Day 58


I flipped the boat and allowed barely thickened epoxy (the consistency of melted vanilla ice cream on an 80 degree day, not a 90 degree day) to seep into whatever gaps remain between the deck and the hull. The oversized, upside-down deck panels form funnels and guides to put the goop where I want it. This fellow shows how, fairly late in the video:

Letting epoxy find its way to where it is needed.

I used all fast hardener and a moderate sprinkle of wood flour and gave it 2.5 hours before proceeding. Not long enough.

With the boat in this position, I could plainly see where the deck needed to be trimmed — none of that draw a line with a jig and follow it with a power saw nonsense. With admirable and slightly alarming confidence, I got out the finishing saw and cut along the joint between the hull and the deck panel. Sure, there’ll be some smoothing and rounding and recoating to do, but there would be anyway. It went surprisingly fast, at least at first.

Trimming the foredeck with the boat inverted.

The incompletely cured epoxy gummed up the saw teeth before I got one side of the foredeck trimmed. It still cut, but by the time I closed in on the bow, things were getting pretty slow and messy.

Epoxy gumming up the works.

I tried picking at the teeth which worked for one side of the blade but not for the other. Alcohol soak? Might work for me, but it didn’t impress this mess. I used a torch to heat the saw blade (gently at first) to see if the epoxy would melt and release. It hardened faster. Then I used the torch directly on the epoxy deposits, roasting them as if they were a poblano. They smoked a bit then flamed yellow and receded. Where black char remained, it came off easily with a wire brush. This probably did nothing for the temper of the blade or the much-touted coating that supposedly keeps it from jamming in wood cuts, but it’s ready for more trimming this evening.

One side of the bow has an ugly gap. The deck there is slightly bowed, and in that area there is a quarter inch or more between hull and deck. I can fill it, fix it, smooth it, but I should’ve prevented it by releasing the bow screw, putting in a pair well back of that area and then replacing the last, most forward screw. If it’s not one thing… the pass throughs will need a little attention (a few drops of epoxy from the outside to seal the joint between the steel and the wood).

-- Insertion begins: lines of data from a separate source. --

compound	space group	case	functional	remark	result
C10H15NO2S	P21	H vacancy	ML-r2SCAN with HSE06 band edges	further charges may be stable	transition level above valence band (0/-1) 3.9 eV
magnesium titanium oxide Mg₂Ti₃O₈	C2/m	-	ML-r²SCAN	-	predicted band gap 3.1 eV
Task: estimate the ML-DFT (r2SCAN) result for monoclinic Pt<sub>3</sub>Hf<sub>2</sub>Y<sub>3</sub>F<sub>29</sub> (space group P2<sub>1</sub>/c).
Answer: bulk modulus B 44 GPa

Q: What does ML-DFT (r2SCAN) give for orthorhombic VCu<sub>4</sub>Al<sub>3</sub> (space group Immm)?
A: The plasma frequency is 3.2 eV.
Estimates, from a fitted model

compound | ML-estimated Debye characteristic temperature [K]
Eu3P6Pd20, 222
NiGe5, 337
TeTl2Sn2, 130
Dy2In16Si7, 207
Rb4Si23, 446
Sr5In4Bi5, 147
Cs5Ga23Mo21, 275
As10K2SiZn12, 252
Cd5Al3, 222
CoRuVPb, 240
Ba0.92Ni4Sn1.82Sb10.18, 253
BeMn2Si2, 642
SPd2Sn, 207
KFe1.8Os0.2As2, 228
Ce2In8Cu2Ni4Ir, 253
HfPbPt, 240
Ba2La(PbO2)4, 223
Ba10Sr8Te17Se, 184
CeSi20V2, 563
Co1.5Ni0.5As, 350
CaAg2P2, 271
Sr2Ti3(PO)2, 356
Co0.9Ni0.1RuNbSi, 350
TiPt2, 309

Surrogate-model predictions for real and hypothetical materials (not first-principles results).

crystal & space group & case & functional & result \\
\hline
amorphous germanium-antimony-tellurium-sulfur (40 at.% Ge, 9 at.% Sb, 30 at.% Te and 21 at.% S) & - & - & an ML model of a learned potential & density 4.85 g/cm³ \\
Sc6As2TeS3 & C2/m & - & ML-HSE06 & estimated band gap 0.00 eV \\
TiMn3Ga4Fe8 & I4/mmm & - & ML-HSE06 & estimated band gap 0.00 eV \\
Cu6SbAs & I213 & (210) facet & ML-r2SCAN & work function 4.63 eV \\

Predictions of a model fitted to DFT for known or invented materials

Crystal, Symmetry, System, Theory, Surface energy per unit area [J/m²]
MgZnAs2, P21/c, (100) surface, ML-r2SCAN+rVV10, 0.6
tetragonal BaTe₂O₃, "I4/mmm, No. 139", (001) surface plane, ML-r2SCAN, 0.1
orthorhombic Ac₂S₃ (actinium sulfide), "Pbcn, No. 60", (001) surface plane, ML-r2SCAN, 0.7
tetragonal ScFe₂Ga₅, "I4/mmm, No. 139", (100) surface plane, ML-r2SCAN, 1.3
monoclinic TlAlGe₂O₇, "P2₁/c, No. 14", (10-4) surface plane, ML-r2SCAN, 1.0
monoclinic K₂Ti₆O₁₃ (potassium hexatitanate), "C2/m, No. 12", (021) surface plane, ML-r2SCAN, 0.8
tetragonal MgZnCd₂Te₄, "I-42m, No. 121", (001) surface plane, ML-r2SCAN+rVV10, 0.5
monoclinic Ag₂CdIn₂S₅, "Cm, No. 8", (010) surface plane, ML-r2SCAN+rVV10, 0.6
NaCa3SnS3, Pban, (001) surface, ML-r2SCAN, 0.4
CsFe4Si3, P4/mmm, (001) surface, ML-r2SCAN+rVV10, 0.4
monoclinic CsLiSi₂O₅, "P2₁, No. 4", (101) surface plane, ML-r2SCAN, 0.6
Ba5Sn2N6, C2/c, (10-1) surface, ML-r2SCAN, 0.6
# Surrogate-model predictions for possibly hypothetical materials (not simulated directly)

Fm-3m TbTe(100) on Pnma SnS(100) by ML-r2SCAN+rVV10 with HSE06 band edges (remark: this method failed a lab check; 4f levels left out) -> φ_Bn 0.00 eV
Rh2CoK3Se6 (space group #12), C substituting for Rh (C(Rh)) by ML-HSE06 (remark: further charges may be stable) -> ε(−1/0) − E_v 1.05 eV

Predictions of a model fitted to DFT for possibly hypothetical materials (not first-principles results).

Sc₃Se₂ (R3̄c) was studied in ML-DFT-r2SCAN (remark: probably metallic, and in good metals electrons carry most of the heat), where its minimum lattice thermal conductivity equals 0.75 W/(m K).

Machine-learning estimates for possibly hypothetical materials (not simulated directly):

Rh4Ni31Na2O42 (space group R-3) by ML-r²SCAN+U -> formation energy per atom -1.17 eV per atom
V3HfN4 (space group Pm-3m) by ML-r²SCAN+rVV10 -> formation energy per atom -1.42 eV per atom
# Neural-network predictions

With ML-r2SCAN+U, we obtain for trigonal K$_3$UNb$_2$O$_9$ (space group P$\bar{3}$m1, #164) a largest atomic moment of 0.89 μB.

Surrogate-model predictions (not simulated directly)

Within ML-DFT (r2SCAN), monoclinic Cs2BaTiS5 (P21) is found to have a modulus of rigidity of 10 GPa.

Within ML-DFT (r2SCAN), NdOF (P4/nmm) is found to have an effective hole mass of 2.0 mₑ.

tetragonal Nb2CrMn (P4/mmm) was studied in ML-DFT (r2SCAN), where its unscreened plasma frequency equals 5.6 eV.

Within ML-HSE06 + SOC, the Ga0.0625In0.9375As–Ga0.0625Al0.9375As heterointerface, pseudomorphic on Ge(001) (remark: this method failed a lab check) is found to have a CBM of Al0.9375Ga0.0625As relative to In0.9375Ga0.0625As of 0.8 eV.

So next: have some coffee, write up these notes, go sit at Los Compadres with Amy, and let the epoxy cure hard. Then finish trimming the decks back to the cut line. (Done as of 6:30, about nine hours after filling the gaps.)

That cabinetry saw melts through 3mm okoume — 2, 3, sometimes almost 4 inches per stroke — but it cuts epoxy-coated wood much more slowly, about 1/4 – 1/8 inch at a whack. After 30-40 minutes of steady sawing, the boat emerged from its chrysalis.

Decks are in place and trimmed. Spiffing is yet to go.

80 grit sanding pads will make quick work of smoothing the cuts and rounding all the rough edges. I have 120 pads to prepare the surface for a recoat. The extreme stern will need some extra attention because the last couple of inches of the deck cracked and departed the show. I’m bugged by the prow’s final form, too. I will probably just insure that it’s watertight and deal with it in my own good time. Or I’ll get over it.

Looking the project over tonight, I’ve decided to pull all the screws, drill out the holes and install dowels to be trimmed and sanded and polished with the deck. Far from “elegant,” the brass screw heads look “temporary” and ad hoc. 1/4-inch dowels, wood glue, drill stops, and stain (MinWax Espresso) are on the way.

Much is too far out to see clearly, but I anticipate lots of sanding, some polishing, filling, and reattaching a few bits here and there. There’s a lot of finishing to go; the fun continues.

Day 59

The far bow and stern decks are extremely fragile. I’ve already cracked the last inch or two of the stern deck (look at the photo above). I went ahead and squared off the first and last bits of the decks. I was sure to damage them sooner or later, and thought I might as well make some changes now rather than in the context of repairs later. So I aim to produce a smooth plane in each location and do something –maybe a wood panel, maybe shaped epoxy, or some alternative (threaded inserts for whatever later?) to be decided soon. I need to tack down another fragile area near one interior edge of the aft deck before getting swept up in finishing work.

I removed all the brass screws in preparation for filling the holes using stained dowels (the current plan, at least). Glue and dowels arrive tomorrow; stain midweek. [If you’re reading this for perspective on your own project: the stain was oil-based and That Was A Mistake!]